The comment is for the comment i replied to, not the linked video. If it was for the video i'd post it as a top level comment.
(though if anything around 1999 things were most likely looking towards desktop use, it wouldn't be until a few years later that computing would turn away from desktop and towards the web and later towards mobiles)
robots.txt is supposed to be helpful to the robot too.
If you write a crawler, you probably don't want it to waste time indexing a list of articles in every possible sort order, trying all "reply" buttons, things like that.
For me, a "Disallow" line in robots.txt means "don't bother, nothing interesting here". It is a suggestion that benefits everyone when followed, not an access control list.
>If you write a crawler, you probably don't want it to waste time indexing a list of articles in every possible sort order, trying all "reply" buttons, things like that.
On the other hand, many websites (like wikipedia here) hide interesting pages behind a Disallow.
I think the concern is more accurately: you must go out of your way to honor robots.txt.
I think both robots.txt and security.txt are great ideas. However, they will always only be useful to those who follow the wishes of the website (which hopefully outweight those who do not).
Part of my monthly maintenance on an independent Mediawiki install is to cross-reference our robots.txt (which is based on Wikipedia's) and server logs.

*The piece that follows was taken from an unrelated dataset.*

Rough figures, taken from calculations and perturbed at random

Within approximate HSE06, C on Si's site next to O on C's site in 4H-SiC (space group P63mc) is found to have a transition level above valence band (+2/+1) of 1.25 eV.
Substitutional Ti on the Hf site in the first coordination shell of Mg occupying one Hf site in monoclinic HfO2 was studied in approximate HSE06, where its transition level above valence band (0/-2) equals 1.01 eV.
Within approximate HSE06, a vacancy on the N site beside a C atom occupying a N site in c-BN (remark: C_N–v_N can rearrange into a lower defect) is found to have a transition level above valence band (0/-1) of 5.39 eV.
Within approximate HSE06, substitutional Be on the Ga site and Ti at a site normally held by Ga on neighbouring sites in β-Ga2O3 is found to have a position of the +1/0 level above the VBM of 0.3 eV.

If a client or IP range is misbehaving in the server logs, it goes into robots.txt. If it's ignoring robots.txt, it gets added to the firewall's deny list.
I've tried to automate that process a few times but haven't ever gotten far. It's unending, though. Feels like all it seems to take is a handful of cash and a few days to start an SEO marketing buzzword company with its own crawler, all to build yet another thing for us to block.